Tranzalpine – One of the Great Journeys of New Zealand
When I toured South Australia a couple of years ago I took The Ghan train overnight from Adelaide to Alice Springs and had a fantastic experience so I was looking forward to another adventure on the rails during my trip to New Zealand.
I decided to join the Transalpine Kiwi Rail across the Southern Alps from Greymouth on the west coast to Christchurch on the East coast of New Zealand’s South Island. The TranzAlpine is recognised as one of the great passenger train journeys of the world because of the tremendous scenery through which it passes.
My wife and I travelled the 223 kilometres (139 mi) to Christchurch in just under five hours passing through 16 tunnels and crossed over four viaducts, with the Staircase Viaduct being 75 metres (246 ft) high.
Thirteen years ago the train carried over 204,000 passengers but the Christchurch earthquake caused a decline in numbers and by 2016 passenger numbers were down to 130,000 a year but over the last four years numbers have begun to get back to pre-earthquake numbers.
My two suitcases went into a luggage carriage but we were allowed to carry a small overhead airplane size case onto the train. Collecting and dropping off my luggage was very easy and efficient. The reception staff at both Greymouth and Christchurch were all very friendly and helpful.
We left Greymouth during some early afternoon sunshine passing Moana on the banks of the spectacular Lake Brunner then crossing the Arnold and Taramakau Rivers before entering the 8.5km long Otira Tunnel. This was the second longest tunnel in the world when it was completed in 1923.
We soon crossed the Waimakariri River which provided some of the most stunning scenery with mountains and river valleys in one shot. We stopped briefly at Arthur’s Pass and stretched our legs whilst some passengers alighted and others joined the train.

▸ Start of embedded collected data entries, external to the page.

Rough figures, taken from calculations and perturbed at random

Si, sodium at an interstitial site next to platinum at a substitutional site by approximate HSE06 hybrid DFT => binding energy (positive if they attract) (Pt_Si(+1) + Na_i(+1) → Pt_Si–Na_i(+2)) -0.62 eV
HfSiO₄ (space group I4₁/amd), lanthanum on the hafnium site next to aluminum on the silicon site by approximate HSE06 hybrid DFT (remark: Al_Si–La_Hf can rearrange into a lower defect) => binding energy (positive if they attract) (Fermi level at the valence band's top) -0.79 eV
hexagonal BN, interstitial potassium diffusion, q=+1 by approximate r2SCAN meta-GGA => migration barrier (within the (0 0 1) plane) 0 eV
alpha-CaF₂, hydrogen at an interstitial site next to hydrogen at an interstitial site by approximate HSE06 hybrid DFT => binding energy (positive if they attract) (H_i(-1) + H_i(+1) → H_i–H_i(0)) 3.67 eV
AlN, aluminum vacancy defect by approximate HSE06 hybrid DFT (remark: v_Al can rearrange into a lower defect) => transition level below conduction band (0/-1) 3.42 eV
cubic Y₂O₃ (space group Ia-3), oxygen vacancy defect next to germanium on the yttrium site by approximate HSE06 hybrid DFT => transition level below conduction band (+3/+1) 3.31 eV
2H-WSe₂, chlorine on the selenium site by approximate HSE06 hybrid DFT (remark: at or just beyond a band edge in HSE06) => transition level above valence band (0/-1) 1.31 eV
Ge, lithium at an interstitial site next to indium at a substitutional site by approximate HSE06 hybrid DFT => binding energy (positive if they attract) (Fermi level at mid-gap) -0.05 eV
α-Al2O3 (space group R-3c), La on Al's site next to Zn on Al's site by approximate HSE06 hybrid DFT => transition level above valence band (+1/0) 0.47 eV
ZnO, sodium on the zinc site next to gallium on the zinc site by approximate HSE06 hybrid DFT (remark: a level of Na_Zn may be missing) => binding energy (positive if they attract) (Ga_Zn(+1) + Na_Zn(-1) → Ga_Zn–Na_Zn(0)) 0.51 eV
bixbyite Sc₂O₃, scandium vacancy defect next to zirconium on the scandium site by approximate HSE06 hybrid DFT => binding energy (positive if they attract) (Fermi level at the conduction band's bottom) 0.18 eV
monoclinic HfO₂ (space group P2₁/c), oxygen vacancy defect next to niobium on the hafnium site by approximate HSE06 hybrid DFT => binding energy (positive if they attract) (Nb_Hf(-1) + v_O(-1) → Nb_Hf–v_O(-2)) 0.23 eV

Onward through the Southern Alps to Rolleston and Springfield and across the fertile agricultural Canterbury Plains to Christchurch.
There was a restaurant carriage but I had packed my own sandwiches and no one appeared to object. The Café Carriage serves a wide range of food & drink from sweet or savoury snacks to more substantial hot or cold meals. Freshly brewed tea or coffee was also available or if you fancied something a little stronger you could also celebrate with a bubbly glass of champagne or a tasty local beer! I had neither but did settle on a very tasty ice cream bar!
The spacious seats, wide panoramic windows helped fill my carriage with light which enabled me to view the spectacular views with ease. The open-air carriage at the rear of the train also provided uninterrupted views but the carriage was not surprisingly very popular with what appeared to be all of the passengers on the train so it proved to be a little too crowded when my wife and I visited.
There were also a audio headphones commentary running throughout the journey keeping passengers informed about the places of interest of each area as we passed through it. It was a great way to learn something about the history, myths and legends of the South Island. It was an interesting and informative mixture of stories, narrative and facts about the places I was looking at outside my window. A free pair of headphones was also provided for the journey but I was told you could easily use your own.
A map on a screen above the aisle gave us our approximate location during the journey although it was not very clear to follow.
The contrasts between the dry bare mountainsides on the east of the dividing range and the forest covered slopes of the west were particularly noticeable during the course of the journey.
It really was a wonderful, interesting rail journey with plenty of stunning views. I must have taken a hundred photographs! I would fully recommend that if you are travelling between Greymouth and Christchurch, leave the car and let the train take the strain!